- [Exercise instructions]:
Reproduce verbatim the line in which "Theory | Result |" occurs, together with each line that follows it to the end of the listing, and nothing more.

- [Materials provided]:
Content starts

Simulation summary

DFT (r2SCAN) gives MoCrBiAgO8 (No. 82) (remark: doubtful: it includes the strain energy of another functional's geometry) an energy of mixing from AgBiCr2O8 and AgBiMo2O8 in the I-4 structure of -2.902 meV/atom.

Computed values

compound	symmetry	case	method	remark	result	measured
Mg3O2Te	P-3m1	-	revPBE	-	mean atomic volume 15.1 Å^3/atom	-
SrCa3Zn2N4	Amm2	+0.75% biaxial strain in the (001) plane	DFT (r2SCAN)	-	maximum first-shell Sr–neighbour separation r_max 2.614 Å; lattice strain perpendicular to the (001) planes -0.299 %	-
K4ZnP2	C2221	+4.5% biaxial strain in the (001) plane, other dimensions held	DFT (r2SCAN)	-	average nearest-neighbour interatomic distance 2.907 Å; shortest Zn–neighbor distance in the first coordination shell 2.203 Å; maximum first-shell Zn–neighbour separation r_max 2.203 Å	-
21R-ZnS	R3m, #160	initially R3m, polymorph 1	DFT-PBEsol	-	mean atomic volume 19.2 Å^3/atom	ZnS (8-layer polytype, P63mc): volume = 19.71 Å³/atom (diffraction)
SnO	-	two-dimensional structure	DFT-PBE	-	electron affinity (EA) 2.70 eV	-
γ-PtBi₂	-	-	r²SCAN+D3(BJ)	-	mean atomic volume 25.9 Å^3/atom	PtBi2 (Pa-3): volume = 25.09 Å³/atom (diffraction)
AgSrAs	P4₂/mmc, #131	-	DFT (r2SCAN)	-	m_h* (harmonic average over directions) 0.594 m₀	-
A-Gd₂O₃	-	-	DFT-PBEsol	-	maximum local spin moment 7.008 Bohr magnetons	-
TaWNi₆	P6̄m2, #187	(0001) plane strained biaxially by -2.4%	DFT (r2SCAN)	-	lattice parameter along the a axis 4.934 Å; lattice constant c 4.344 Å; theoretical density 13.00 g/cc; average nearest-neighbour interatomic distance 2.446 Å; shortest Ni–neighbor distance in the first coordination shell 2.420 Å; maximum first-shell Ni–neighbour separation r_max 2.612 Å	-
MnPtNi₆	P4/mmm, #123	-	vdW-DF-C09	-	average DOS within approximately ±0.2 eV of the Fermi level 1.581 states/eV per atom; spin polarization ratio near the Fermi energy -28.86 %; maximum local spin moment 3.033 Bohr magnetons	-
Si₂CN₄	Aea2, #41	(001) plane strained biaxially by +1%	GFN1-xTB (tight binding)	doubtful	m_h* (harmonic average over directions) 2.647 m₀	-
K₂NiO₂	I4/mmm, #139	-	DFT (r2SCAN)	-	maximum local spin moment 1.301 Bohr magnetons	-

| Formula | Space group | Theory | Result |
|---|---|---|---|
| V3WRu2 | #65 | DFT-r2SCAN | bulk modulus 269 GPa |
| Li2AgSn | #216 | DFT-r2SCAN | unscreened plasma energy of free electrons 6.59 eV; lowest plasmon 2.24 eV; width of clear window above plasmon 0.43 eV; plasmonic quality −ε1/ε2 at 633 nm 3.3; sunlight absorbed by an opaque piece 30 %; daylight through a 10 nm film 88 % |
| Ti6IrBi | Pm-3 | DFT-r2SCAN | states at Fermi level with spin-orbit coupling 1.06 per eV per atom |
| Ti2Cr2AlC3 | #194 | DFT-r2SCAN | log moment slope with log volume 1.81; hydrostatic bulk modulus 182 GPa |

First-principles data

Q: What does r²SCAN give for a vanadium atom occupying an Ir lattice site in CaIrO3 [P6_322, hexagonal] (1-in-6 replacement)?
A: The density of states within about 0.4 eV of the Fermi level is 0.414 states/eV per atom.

Content ends

- [Output for this exercise]:
| Formula | Space group | Theory | Result |
|---|---|---|---|
| V3WRu2 | #65 | DFT-r2SCAN | bulk modulus 269 GPa |
| Li2AgSn | #216 | DFT-r2SCAN | unscreened plasma energy of free electrons 6.59 eV; lowest plasmon 2.24 eV; width of clear window above plasmon 0.43 eV; plasmonic quality −ε1/ε2 at 633 nm 3.3; sunlight absorbed by an opaque piece 30 %; daylight through a 10 nm film 88 % |
| Ti6IrBi | Pm-3 | DFT-r2SCAN | states at Fermi level with spin-orbit coupling 1.06 per eV per atom |
| Ti2Cr2AlC3 | #194 | DFT-r2SCAN | log moment slope with log volume 1.81; hydrostatic bulk modulus 182 GPa |

First-principles data

Q: What does r²SCAN give for a vanadium atom occupying an Ir lattice site in CaIrO3 [P6_322, hexagonal] (1-in-6 replacement)?
A: The density of states within about 0.4 eV of the Fermi level is 0.414 states/eV per atom.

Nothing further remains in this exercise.